Model 1, with a deviance of 284.1, is a better-fitting model compared to
Model 2
paste("Model 1 AIC", round(glm_model1$aic, 1))
## [1] "Model 1 AIC 288.1"
paste("Model 2 AIC", round(glm_model2$aic, 1))
## [1] "Model 2 AIC 561"
- In the context of AIC, a higher value indicates that Model 2 may be
less desirable than Model1
- MOdel1 provides a good balance between model fit and simplicity for
the given data
paste("Model 1 BIC", round(BIC(glm_model1), 2))
## [1] "Model 1 BIC 296.24"
paste("Model 2 BIC", round(BIC(glm_model2), 2))
## [1] "Model 2 BIC 569.17"
- Similar to AIC - model2 has higher BIC value compared to Model 1,
suggesting that Model 2 may be a more complex model or may not fit the
data as well as Model 1.
# baseline model
model0 <- glm(poptotal ~ 1, data = midwest,
family = poisson(link = 'log'))
model1 <- glm(poptotal ~ popdensity, data = midwest,
family = poisson(link = 'log'))
model2 <- glm(poptotal ~ popdensity + area, data = midwest,
family = poisson(link = 'log'))
# T
anova(model0, model1, model2, test = "Chisq")

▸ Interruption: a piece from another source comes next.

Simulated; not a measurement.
{"formula": "EuSc2Se4", "space_group": "Pnma", "property": "refractive index and optical absorption", "method": {"name": "r²SCAN by independent particles, moved to HSE06's gap, without excitons, local fields, phonons or spin–orbit coupling", "program": "dft", "known_error": "We have no test on magnets, and in our tests on 54 other crystals with direct gaps over 1.2 eV, it missed the refractive index measured below the gap by 3% on average."}, "notes": ["The onsets share the error of HSE06's gap. In our tests on three rock-salt chalcogenides of divalent europium, HSE06's gap was 1 to 1.5 eV narrower than the measured one, and we have no test on its other compounds.", "The remaining notes are on the crystal's structure and ground state.", "r²SCAN can make the volume of a compound of divalent Eu 5% too small.", "r²SCAN puts europium's filled 4f states too high, so the real gap may be much wider than r²SCAN's.", "r²SCAN can choose the wrong magnetic order, or give one to a crystal that really has none."], "caution": "Some of these results are doubtful; see the notes after them.", "values": {"refractive_index_at_long_wavelengths": 2.78, "electronic_permittivity": 7.75, "refractive_index_at_589_nm": 2.86, "refractive_index_at_589_nm_by_polarisation": {"along a": 2.96, "along b": 2.63, "along c": 2.97}, "birefringence_at_long_wavelengths": 0.192, "birefringence_at_589_nm": 0.343, "abbe_number": null, "onset_of_direct_absorption_at_1_per_μm_eV": 1.48, "onset_above_band_gap_eV": 0.0, "onset_of_direct_absorption_at_10_per_μm_eV": 1.68, "direct_absorption_at_589_nm_per_μm": 13, "efficiency_of_an_ideal_solar_cell_0.5_μm_thick_by_direct_absorption_percent": 32.2}, "structure": {"cell": {"a": 12.142, "b": 3.938, "c": 14.238}, "sites": [["Eu", "4c", 0.2385, 0.25, 0.1688], ["Sc", "4c", 0.0565, 0.25, 0.3889], ["Sc", "4c", 0.0834, 0.25, 0.9037], ["Se", "4c", 0.0916, 0.25, 0.5747], ["Se", "4c", 0.2973, 0.25, 0.8366], ["Se", "4c", 0.3749, 0.25, 0.5308], ["Se", "4c", 0.4696, 0.25, 0.2851]], "relaxed_in": "r²SCAN", "starting_structure": "a calculated one from the Materials Project"}, "ground_state": {"method": "r²SCAN", "program": "dft", "energy_above_hull_meV_per_atom": 0, "magnetic_order": "antiferromagnetic", "kind_of_order_is_decided_in_this_method": false}, "notes_on_the_results": {"notes": ["Every transition is moved up by 1.33 eV, which makes the least direct gap 1.48 eV, as in HSE06. That is also its band gap.", "The transition across r²SCAN's least direct gap, at Γ, is weak: its Kane energy 2|p|²/m is 0.03 eV, as a mean over polarisations (0.00 along a, 0.09 along b and 0.00 along c). That is summed over the 2 transitions within about 0.03 eV of the lowest. The first transition at that point whose mean Kane energy is 1 eV or more lies 2.19 eV higher.", "Some polarisation reaches 1 per μm at 1.48 eV, and at 1.62 eV all of them do, a spread of 0.13 eV. By axis, it is first reached at 1.62 eV along a, 1.48 eV along b and 1.54 eV along c.", "Up to 8 eV, the mean ε₂, smoothed by 0.1 eV, has peaks of 3.8 at 2.2 eV, 10 at 4.5 eV and 8.6 at 6.1 eV.", "Light of 589 nm lies above the direct gap, so the index there is the real part of a complex one, which we haven't tested and which can change fast with the wavelength. The mean index doesn't rise from 656 nm to 486, where it is 3.06 and 2.54, so it has no Abbe number.", "Sunlight (AM1.5G) offers 29.6 mA/cm² above the band gap of 1.48 eV, of which a film 500 nm thick on a mirror, with no reflection at its front, absorbs 29.5. With only the radiative loss of a perfect absorber with that gap, a film's efficiency would be 32.2%. That is as uncertain as the absorption near the edge.", "The shift exceeds the gap that it corrects, so the strength of the absorption near the edge is uncertain. Where that absorption is strong, the index is uncertain too, even at long wavelengths. In a magnet one shift for all transitions is crude, and those within an ion's own shell, which colour many such crystals, are missing. r²SCAN misplaces the f levels of Eu, so the transitions from or to them are unreliable.", "The remaining notes are on the crystal's structure and ground state.", "The magnetic order is undecided, since the lowest states are too close to rank with confidence."]}, "run_times": {"this_property": ["HSE06 single point with band energies (28 atoms, 12 k-points, bands at 7 k-points, spin-polarised): 3.2 min on 32 vCPUs (Intel Xeon).", "r²SCAN single point with independent-particle optics (28 atoms, 56 k-points, 28-point k-mesh for the optics, 419 bands, k·p interpolation between the k-points, spin-polarised): 8.8 min on 16 vCPUs (Intel Xeon).", "r²SCAN single point with independent-particle optics (28 atoms, 56 k-points, 1 k-point for the optics, 123 empty bands, spin-polarised): 6.7 min on 16 vCPUs (Intel Xeon).", "Together these used 5.8 vCPU-hours."]}}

## Analysis of Deviance Table
##
## Model 1: poptotal ~ 1
## Model 2: poptotal ~ popdensity
## Model 3: poptotal ~ popdensity + area
## Resid. Df Resid. Dev Df Deviance Pr(>Chi)
## 1 436 96248700
## 2 435 26510219 1 69738481 < 2.2e-16 ***
## 3 434 26474771 1 35448 < 2.2e-16 ***
## ---
## Signif. codes: 0 '***' 0.001 '**' 0.01 '*' 0.05 '.' 0.1 ' ' 1
- Model 1 and Model 2 (adding “popdensity”) shows that the addition of
“popdensity” significantly reduces the deviance, and the p-value is very
small (<< 0.001), indicating that this predictor is highly
significant.
- comparison between Model 2 and Model 3 (adding “area”) also shows a
significant reduction in deviance, and the p-value is extremely small
(<< 0.001), indicating that both “popdensity” and “area” are
significant predictors. -“popdensity” and “area” are important
predictors for the response variable “poptotal,” and the model fit
improves significantly when they are included.